For the paired case, however, one can derive an adjustment that allows for the covariance between $tp_1$ and $tp_2$, but an alternative is to use McNemar's test for correlated proportions (Marascuilo and McSweeney, 1977).

The mcnemar-test is appropriate when you have $N$ subjects, and each subject is tested twice, once for each of two dichotomous outcomes. Given the definitions of sensitivity and specificity, it should be obvious that this is exactly the test that we seek, since you've applied two models to the same test data and computed sensitivity and specificity at some threshold.

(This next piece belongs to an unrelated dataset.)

O O La V O O O O O O V La O O La V O O O O O O V La O O La V O O O O O O V La O O La V O O O O O O V La O O La V O O O O O O V La O O La V O O O O O O V La O O La V O O O O O O V La O O La V O O O O O O V La O O La V O O O O O O V La O O La V O O O O O O V La O O La V O O O O O O V La O O La V O O O", "substrate_atoms": 105, "positions_from_the_learned_potential_A": [[-8.07, 10.1, 6.87], [-9.68, 5.86, 8.1], [-8.07, 7.85, 8.82], [-9.68, 10.8, 10.4], [-8.07, 8.91, 11.3], [-9.68, 7.03, 12.26], [-8.06, 10.0, 13.71], [-9.68, 5.95, 14.66], [-8.06, 7.85, 15.61], [-9.68, 10.82, 17.06], [-8.06, 8.93, 18.01], [-9.68, 7.03, 18.96], [-8.06, 10.0, 20.41], [-9.68, 5.95, 21.36], [-8.06, 7.85, 22.31], [-9.68, 10.82, 23.77], [-8.04, 9.0, 24.74], [-9.6, 7.06, 25.62], [-8.05, 10.31, 27.19], [-9.27, 6.09, 27.94], [-7.95, 8.04, 29.0], [-8.07, 4.15, 6.87], [-6.45, 5.86, 8.1], [-4.84, 7.85, 8.82], [-9.68, 4.85, 10.4], [-4.84, 8.91, 11.3], [-6.45, 7.03, 12.26], [-8.06, 4.05, 13.71], [-6.45, 5.95, 14.66], [-4.84, 7.85, 15.61], [-9.68, 4.87, 17.06], [-4.84, 8.93, 18.01], [-6.45, 7.03, 18.96], [-8.06, 4.05, 20.41], [-6.45, 5.95, 21.36], [-4.84, 7.85, 22.31], [-9.68, 4.87, 23.77], [-4.83, 8.95, 24.7], [-6.43, 7.07, 25.69], [-7.94, 4.11, 27.08], [-6.33, 6.07, 28.11], [-4.68, 7.94, 28.92], [-4.84, 4.15, 6.87], [-3.23, 5.86, 8.1], [-1.61, 7.85, 8.82], [-6.45, 4.85, 10.4], [-4.84, 2.96, 11.3], [-3.23, 7.03, 12.26], [-4.84, 4.05, 13.71], [-3.23, 5.95, 14.66], [-1.61, 7.85, 15.61], [-6.45, 4.87, 17.06], [-4.84, 2.98, 18.01], [-3.23, 7.03, 18.96], [-4.84, 4.05, 20.41], [-3.23, 5.95, 21.36], [-1.61, 7.85, 22.31], [-6.45, 4.87, 23.77], [-4.84, 2.99, 24.73], [-3.23, 7.04, 25.6], [-4.81, 4.07, 27.21], [-3.21, 6.03, 27.9], [-1.62, 7.77, 29.13], [1.61, 4.15, 6.87], [-9.68, 11.81, 8.1], [-11.29, 7.85, 8.82], [-0.0, 4.85, 10.4], [-11.29, 8.91, 11.3], [0.0, 1.08, 12.26], [1.61, 4.05, 13.71], [0.0, 0.0, 14.66], [-11.29, 7.85, 15.61], [0.0, 4.87, 17.06], [1.61, 2.98, 18.01], [0.0, 1.08, 18.96], [1.61, 4.05, 20.41], [0.0, 0.0, 21.36], [-11.29, 7.85, 22.31], [0.0, 4.87, 23.77], [1.59, 2.94, 24.73], [-0.07, 1.06, 25.6], [1.47, 3.92, 27.18], [2.75, 5.97, 27.9], [-11.38, 7.35, 28.66], [-1.62, 4.15, 6.87], [-0.0, 5.86, 8.1], [-1.61, 1.9, 8.82], [-3.23, 4.85, 10.4], [-1.62, 2.96, 11.3], [-0.0, 7.03, 12.26], [-1.61, 4.05, 13.71], [0.0, 5.95, 14.66], [-1.61, 1.9, 15.61], [-3.23, 4.87, 17.06], [-1.61, 2.98, 18.01], [-0.0, 7.03, 18.96], [-1.61, 4.05, 20.41], [0.0, 5.95, 21.36], [-1.61, 1.9, 22.31], [-3.23, 4.87, 23.77], [-1.64, 2.98, 24.71], [-0.03, 7.03, 25.64], [-1.66, 4.06, 27.13], [-0.09, 5.98, 27.95], [-1.79, 1.91, 29.05], [-4.67, 3.91, 50.73], [-0.96, 7.14, 50.15], [-7.54, 4.77, 50.12], [-4.99, 2.61, 49.7], [-3.52, 5.49, 49.32], [-1.41, 4.47, 49.27], [-3.44, 7.99, 49.49], [-5.65, 8.94, 48.96], [-7.3, 5.86, 48.9], [-4.25, 3.3, 48.29], [-5.65, 6.22, 48.46], [-8.1, 5.05, 47.61], [-0.91, 6.61, 47.32], [-3.45, 5.54, 46.78], [-4.92, 8.26, 46.7], [-1.86, 5.83, 46.16], [-3.44, 2.8, 46.02], [-5.71, 3.64, 45.8], [-7.78, 7.23, 45.77], [-5.66, 6.11, 45.61], [-4.09, 9.07, 45.45], [-1.69, 6.92, 44.88], [-8.06, 4.52, 44.87], [-4.3, 7.98, 44.16], [-3.99, 5.21, 44.03], [-3.46, 2.72, 43.32], [-6.6, 6.28, 43.31], [-4.16, 4.14, 42.72], [-2.61, 7.1, 42.58], [-0.48, 5.95, 42.4], [-5.77, 3.62, 42.34], [-8.07, 4.45, 42.2], [-6.4, 7.36, 42.01], [-3.27, 4.94, 41.5], [-4.81, 7.7, 41.44], [-7.29, 6.58, 40.79], [-3.35, 2.28, 40.57], [-2.61, 7.11, 39.91], [-7.36, 3.91, 39.85], [-1.01, 7.45, 39.35], [-2.57, 4.41, 39.16], [-4.86, 5.24, 39.02], [-6.93, 8.85, 38.95], [-4.8, 7.71, 38.78], [-6.47, 4.71, 38.63], [-4.04, 2.58, 38.05], [-7.18, 6.13, 38.04], [-6.65, 3.64, 37.33], [-3.12, 6.82, 37.19], [-2.58, 4.33, 36.48], [-5.73, 7.89, 36.47], [-3.3, 5.74, 35.9], [-4.97, 2.74, 35.76], [-2.86, 1.59, 35.56], [-4.91, 5.22, 35.52], [-7.18, 6.03, 35.37], [-5.55, 8.96, 35.2], [-2.44, 6.54, 34.66], [-3.95, 9.21, 34.58], [-6.49, 8.14, 34.06], [-2.59, 3.82, 33.78], [-5.01, 2.62, 32.86], [-6.37, 5.33, 32.91], [-3.35, 2.99, 32.49], [-1.73, 5.86, 32.37], [-3.98, 6.65, 31.93], [-9.21, 4.4, 32.12], [-3.98, 9.12, 32.01], [-5.66, 6.18, 31.61], [-3.05, 4.04, 31.23], [-6.32, 7.72, 31.49], [-6.11, 5.31, 30.19], [-11.12, 6.88, 50.73], [-7.41, 10.11, 50.15], [-1.09, 1.8, 50.12], [-11.44, 5.59, 49.7], [-9.97, 8.46, 49.32], [-7.86, 7.45, 49.27], [-9.89, 10.97, 49.49], [0.8, 5.96, 48.96], [-0.85, 2.88, 48.9], [-10.71, 6.28, 48.29], [0.8, 3.24, 48.46], [-1.65, 2.07, 47.61], [-7.36, 9.59, 47.32], [-9.9, 8.51, 46.78], [1.53, 5.28, 46.7], [-8.31, 8.81, 46.16], [-9.89, 5.78, 46.02], [-12.16, 6.62, 45.8], [-1.32, 4.26, 45.77], [0.79, 3.14, 45.61], [2.36, 6.09, 45.45], [-8.14, 9.89, 44.88], [-1.61, 1.55, 44.87], [2.15, 5.01, 44.16], [-10.44, 8.19, 44.03], [-9.91, 5.7, 43.32], [-0.15, 3.31, 43.31], [-10.61, 7.11, 42.72], [-9.07, 10.07, 42.58], [-6.93, 8.93, 42.4], [-12.22, 6.59, 42.34], [-1.62, 1.47, 42.2], [0.05, 4.38, 42.01], [-9.72, 7.92, 41.5], [1.65, 4.72, 41.44], [-0.84, 3.6, 40.79], [-9.8, 5.25, 40.57], [-9.06, 10.08, 39.91], [-0.91, 0.94, 39.85], [-7.46, 10.42, 39.35], [-9.02, 7.38, 39.16], [-11.32, 8.21, 39.02], [-0.48, 5.88, 38.95], [1.65, 4.74, 38.78], [-0.02, 1.74, 38.63], [-10.49, 5.55, 38.05], [-0.73, 3.15, 38.04], [-0.2, 0.67, 37.33],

The McNemar test uses a different statistic, but a similar null and alternative hypothesis. For example, considering sensitivity, the null hypothesis is that the proportion $tp_1 = tp_2$, and the alternative is $tp_1 \neq tp_2$. Re-arranging the proportions to instead be raw counts, we can write a contingency table $$ \begin{array}{c|c|c|} & \text{Model 1 Positive at } t & \text{Model 1 Negative at } t \\ \hline \text{Model 2 Positive at } t & a & b \\ \hline \text{Model 2 Negative at } t & c & d \\ \hline \end{array} $$ where cell counts are given by counting the true positives and false negatives according to each model

$$ \begin{align} a &= \sum_{i=1}^{n_P} I(s_{P_i}^1 > t) \cdot I(s_{P_i}^2 > t) \\ b &= \sum_{i=1}^{n_P} I(s_{P_i}^1 \le t) \cdot I(s_{P_i}^2 > t) \\ c &= \sum_{i=1}^{n_P} I(s_{P_i}^1 > t) \cdot I(s_{P_i}^2 \le t) \\ d &= \sum_{i=1}^{n_P} I(s_{P_i}^1 \le t) \cdot I(s_{P_i}^2 \le t) \\ \end{align} $$

and we have the test statistic $$ M = \frac{(b-c)^2}{b + c} $$ which is distributed as $\chi^2_1$ a chi-squared distribution with 1 degree of freedom. With a level $\alpha=95\%$, the null hypothesis is rejected for $M > 3.841459$.

For the specificity, you can use the same procedure, except that you replace the $s^r_{P_i}$ with the $s^r_{N_j}$.

Question 2

It seems that it is sufficient to merge the results by averaging the prediction values for each respondent, so that for each model you have 1 vector of 100 averaged predicted values. Then compute the ROC AUC, sensitivty and specificity statistics as usual, as if the original models didn't exist. This reflects a modeling strategy that treats each of the 5 respondents' models as one of a "committee" of models, sort of like an ensemble.